Coming to the end of the year, you'll be faced with that philosophical question - "what the fuck do I do now?" If I had one piece of advice to give it'd be this: do your research. Know what you want to do really early on, research what you need to do and how you need to get there. I didn't research jobs until late in my second year and I found out I need more than a BSc to start out where I want to. And because I'm shy and have done far to much work with dicks over the last three years, I don't want to do anymore study. So now I'm stuck. With a BSc in psychology and no where to go. And I can't do the masters I want because they want 100 hours of experience with a client, and despite my course being one in counselling, it never had a placement. Awesome. So you'll be seeing me in McDonald's flipping burgers real soon.

Thursday 16 May 2013

Adverts 3.0

It's that time again where I rip the crap out of current adverts for them being severely irritating, stupidly unrealistic or just because I enjoy ripping the crap out of stuff. So, enjoy.

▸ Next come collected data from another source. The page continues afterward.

Computed values

Mg4Rh7P6 (space group Im-3m), (100) surface, ending in Mg4Rh2 over P and, on the other side, ending in P over Rh5P4; DFT (r2SCAN); mean surface energy: 1.57 J/m²; mean tensile surface stress averaged over directions: 2.2 N/m
SrMg4Ge2(110) surface (space group P4_2/mnm, No. 136), terminated by a half layer of Mg, with Mg2Ge beneath and, on the other side, terminated by a half layer of Mg, with Sr2Ge2 beneath; DFT (r2SCAN); mean surface energy: 0.84 J/m²; mean tensile surface stress averaged over directions: 0.4 N/m
VMn2NiP2(001) surface (space group Pmc2_1, No. 26), V-terminated, with Mn beneath and, on the other side, Mn-terminated, with Ni beneath; DFT (r2SCAN); mean surface energy: 1.80 J/m²; mean tensile surface stress averaged over directions: -1.2 N/m
TaSn2(001) surface (space group Fddd, No. 70), Sn-terminated, with Ta beneath and, on the other side, terminated by 2 Sn, with Sn beneath; DFT (r2SCAN); mean surface energy: 1.13 J/m²; mean tensile surface stress averaged over directions: 1.3 N/m
AgHg2GaSe4(110) surface (space group I-42m, No. 121), AgGaSe2-terminated, with Se beneath and, on the other side, Se-terminated, with 2 Hg beneath; r²SCAN+rVV10; mean surface energy: 0.39 J/m²; mean tensile surface stress averaged over directions: 0.5 N/m
B19 TiAu(101) surface, Au-terminated, with Au beneath and, on the other side, Ti-terminated, with Ti beneath; DFT (r2SCAN); mean surface energy: 1.87 J/m²; mean tensile surface stress averaged over directions: 0.8 N/m
SrZn5 (space group P6/mmm), (10-11) surface, ending in half a plane of Zn over Zn and Zn and, on the other side, ending in half a plane of Zn over SrZn2; DFT (r2SCAN); mean surface energy: 1.01 J/m²; mean tensile surface stress averaged over directions: 0.9 N/m
PdAuF4(11-1) surface (space group C2/c, No. 15), F-terminated, with F and PdF beneath and, on the other side, F-terminated, with Au beneath; DFT (r2SCAN); mean surface energy: 0.22 J/m²; mean tensile surface stress averaged over directions: 0.2 N/m
cubic BaBiO3(211) surface (space group Fm-3m, No. 225), terminated by a half layer of BaBiO, with 2 O beneath; DFT (r2SCAN); mean surface energy: 0.73 J/m²; mean tensile surface stress averaged over directions: 1.1 N/m
HgInAsSe(0001) surface (space group R3m, No. 160), As-terminated, with In beneath and, on the other side, Hg-terminated, with Se beneath; r²SCAN+rVV10; mean surface energy: 0.95 J/m²; mean tensile surface stress averaged over directions: 0.4 N/m
Gd3ScO(100) surface (space group Pm-3m, No. 221), Gd2O-terminated, with GdSc beneath and, on the other side, GdSc-terminated, with Gd2O beneath; DFT (r2SCAN); mean surface energy: 0.97 J/m²; mean tensile surface stress averaged over directions: 1.2 N/m
MgRh4(110) surface (space group I4/m, No. 87), Mg-terminated, with Rh beneath and, on the other side, Rh-terminated, with Rh and Rh beneath; DFT (r2SCAN); mean surface energy: 2.21 J/m²; mean tensile surface stress averaged over directions: 2.1 N/m
SnGe7(111) surface (space group P-43m, No. 215), terminated by 3 Ge, with Ge beneath and, on the other side, SnGe3-terminated, with Ge beneath; DFT (r2SCAN); mean surface energy: 1.12 J/m²; mean tensile surface stress averaged over directions: 0.2 N/m
BiInS2(001) surface (space group C2/m, No. 12), Bi-terminated, with S beneath and, on the other side, S-terminated, with In beneath; r²SCAN+rVV10; mean surface energy: 0.57 J/m²; mean tensile surface stress averaged over directions: 0.9 N/m
Sc3SnB(111) surface (space group Pm-3m, No. 221), B-terminated, with Sc3Sn beneath and, on the other side, Sc3Sn-terminated, with B beneath; DFT (r2SCAN); mean surface energy: 1.96 J/m²; mean tensile surface stress averaged over directions: 0.9 N/m
CuHgInTe3(100) surface (space group Cm, No. 8), HgTe-terminated, with CuTe beneath and, on the other side, In-terminated, with Te beneath; r²SCAN+rVV10; mean surface energy: 0.48 J/m²; mean tensile surface stress averaged over directions: 0.2 N/m
MnTa4S8(10-11) surface (space group P6_3/mmc, No. 194), terminated by a half layer of S, with Mn, 2 S, 2 S and 4 Ta beneath and, on the other side, terminated by a half layer of S, with 2 S and 4 Ta beneath; DFT (r2SCAN); mean surface energy: 0.90 J/m²; mean tensile surface stress averaged over directions: 1.2 N/m
MgP4 (space group P21/c), (001) surface, ending in half a plane of P over Mg and, on the other side, ending in half a plane of P over 2 P; DFT (r2SCAN); mean surface energy: 1.06 J/m²; mean tensile surface stress averaged over directions: 0.2 N/m
W3CoB3(001) surface (space group Cmcm, No. 63), Co-terminated, with WB beneath and, on the other side, WB-terminated, with WB and WB beneath; DFT (r2SCAN); mean surface energy: 3.90 J/m²; mean tensile surface stress averaged over directions: 4.4 N/m
Zr3Ta3N(100) surface (space group Fd-3m, No. 227), terminated by 4 Zr, with Zr beneath and, on the other side, Zr-terminated, with 2 Ta beneath; DFT (r2SCAN); mean surface energy: 2.37 J/m²; mean tensile surface stress averaged over directions: 0.9 N/m
Ti2FeNiSb2(10-11) surface (space group R3m, No. 160), Fe-terminated, with Ti beneath and, on the other side, Sb-terminated, with Ti and Ni beneath; DFT (r2SCAN); mean surface energy: 2.12 J/m²; mean tensile surface stress averaged over directions: 0.5 N/m
La3Ni2In3 (space group C2/m), (001) surface, ending in In over La and, on the other side, ending in La over Ni; DFT (r2SCAN); mean surface energy: 0.93 J/m²; mean tensile surface stress averaged over directions: 0.7 N/m
BaV8O16(001) surface (space group P-1, No. 2), terminated by a half layer of O, with Ba beneath and, on the other side, terminated by a half layer of O, with 2 V beneath; DFT (r2SCAN); mean surface energy: 0.99 J/m²; mean tensile surface stress averaged over directions: -0.7 N/m
Co2Ga2Ge(10-10) surface (space group P-3m1, No. 164), Ge-terminated, with CoGa beneath and, on the other side, CoGa-terminated, with CoGa beneath; DFT (r2SCAN); mean surface energy: 1.54 J/m²; mean tensile surface stress averaged over directions: 1.5 N/m
Hf2Pd (space group I4/mmm), (001) surface, ending in Pd over Hf and, on the other side, ending in Hf over Hf; DFT (r2SCAN); mean surface energy: 1.87 J/m²; mean tensile surface stress averaged over directions: 1.3 N/m
CsCl-type LaZn(111) surface (space group Pm-3m, No. 221), Zn-terminated, with La beneath and, on the other side, La-terminated, with Zn beneath; DFT (r2SCAN); mean surface energy: 1.01 J/m²; mean tensile surface stress averaged over directions: 0.8 N/m
C40 TiSi2 (space group P6222), (10-10) surface, ending in Ti over 2 Si and, on the other side, ending in 2 Si over Si; DFT (r2SCAN); mean surface energy: 1.96 J/m²; mean tensile surface stress averaged over directions: 0.2 N/m
Ag2CdGeS4(101) surface (space group I-42m, No. 121), terminated by a half layer of Cd, with S beneath; DFT (r2SCAN); mean surface energy: 0.46 J/m²; mean tensile surface stress averaged over directions: -0.1 N/m
La3Mg2Au3Sn(010) surface (space group Amm2, No. 38), terminated by a half layer of Mg, with Au beneath and, on the other side, terminated by a half layer of Mg, with LaAuSn beneath; DFT (r2SCAN); mean surface energy: 1.04 J/m²; mean tensile surface stress averaged over directions: 1.1 N/m
Hf4ZrN5(110) surface (space group I4/m, No. 87), HfN-terminated, with HfN and HfN beneath and, on the other side, ZrN-terminated, with HfN beneath; DFT (r2SCAN); mean surface energy: 2.30 J/m²; mean tensile surface stress averaged over directions: 2.6 N/m
Sr4Ti4O11 (space group Amm2), (111) surface, ending in Sr2O5 over 2 Ti and, on the other side, ending in 2 Ti over Sr2O5; DFT (r2SCAN); mean surface energy: 1.22 J/m²; mean tensile surface stress averaged over directions: -1.2 N/m
CrFeCoGe(101) surface (space group Imm2, No. 44), terminated by a half layer of Fe, with Cr beneath and, on the other side, terminated by a half layer of Fe, with Ge beneath; DFT (r2SCAN); mean surface energy: 2.00 J/m²; mean tensile surface stress averaged over directions: 1.5 N/m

Cr2PI (Pmn2_1), uniaxially strained by -1% along [001] by LDA → density of states within about 0.2 eV of the Fermi level 0.668 states/eV per atom, largest spin moment on one atom 3.413 μB
CuIn2Te4 (I-4), under biaxial strain of -1% in the (100) plane by SCAN → density of states within about 0.2 eV of the Fermi level 0.496 states/eV per atom
Ge3Si2C3 (Pm), (100) in-plane biaxial strain of +2.4%, no out-of-plane cell relaxation by PBEsol → density of states within about 0.2 eV of the Fermi level 0.050 states/eV per atom, mean in-plane stress, positive in tension 6.949 GPa
MnFe2 (P-3m1), -1.5% biaxial strain in the (0001) plane by PBEsol → density of states within about 0.2 eV of the Fermi level 1.526 states/eV per atom, mean Fermi velocity 3.113 10⁵ m/s
CrN (P-6m2), lattice parameters set to WN values by PBEsol → density of states within about 0.2 eV of the Fermi level 0.917 states/eV per atom, mean Fermi velocity 2.705 10⁵ m/s, spin polarisation near the Fermi level -1.89 %, largest spin moment on one atom 0.345 μB; vs experiment: unstrained CrN (phase not stated): ordered moment 2.36 μB (for Cr, 4.2 K, low-temperature distorted phase, neutron diffraction)
Pb2ZrNbO6 (P4/mmm), at 10 GPa by LDA → density of states within about 0.2 eV of the Fermi level 0.336 states/eV per atom
VH2 (Fm-3m), lattice parameters set to TiH2 values by PBEsol → density of states within about 0.2 eV of the Fermi level 0.572 states/eV per atom, mean Fermi velocity 3.015 10⁵ m/s, largest spin moment on one atom 0.000 μB
MoPt2-type VPt2, under biaxial strain of -1.2% in the (100) plane by PBE → density of states within about 0.2 eV of the Fermi level 0.734 states/eV per atom, mean Fermi velocity 4.302 10⁵ m/s, energy relative to the unstrained cell 6.618 meV/atom, mean in-plane stress, positive in tension -6.029 GPa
{"formula": "Fe2CoNa2O5", "sg": "P21, No. 4", "xc": "DFT (r2SCAN)", "formation enthalpy [eV atom⁻¹]": -1.63}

DFT results

C8 Cr1 Si4 Zr3 (space group P1) by TM (remark: doubtful: it includes the strain energy of another functional's geometry) → E_form 0.00 eV/atom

Barclaycard Bespoke Offers
I'm not even going to comment on the concept of Gok Wan coming to the rescue when you take your middle class children to a fancy coffee shop and they throw that lovely treat back in your face by chucking coffee over you. Okay, I am. Basically, if I ever spilt crap on my mum - in public or not, I'd get yelled at. She would not sit in silence and wait for Gok Wan to magically enter with his parade of coats. I'd get told "the whole day is RUINED." Or words to that affect. And why were those kids here not told off for being annoying little shits? Today they're knocking coffee everywhere, tomorrow they're in prison. That's how it starts.

Harvester



This advert is first of all annoying the crap out of me because I couldn't use the YouTube app to add it to this blog, I had to embed. And it looks awful. But this advert just makes me glad I don't have children - specifically annoying, cocky ones. And I can't help but feel sorry for those poor bastards working in the Harvester kitchen being given orders by a child. Look at the bloke at 0:02, his face says it all. Then the girl at 0:14 "thank you Chef" - don't thank him, he's a CHILD. His opinion means nothing. "And Mum wants peri-peri with the spit roast chicken" - well, I'm sure his mum would like a spit roast, but you can't really get that at the Harvester. I don't know, I've never asked. Then the worst part which makes me want to punch the little shit right in the kisser "DAD SAUCE." How about no?! If I sat at the table and went "MUM, KETCHUP NOW." I'd get "Don't. Speak. To. Me. Like. That." And I'd be that kid that gets shouted at in front of everyone at the restaurant. And I'm saying that from experience.

Protect Your Bubble
"Why didn't I just insure it?" That's a good question, Jason. Although, I think you should be less concerned about the fact you just fucked your iPhone up and be more concerned about the fact you're talking to two cartoons. Yes, next time insure your phone, but also seek professional help. 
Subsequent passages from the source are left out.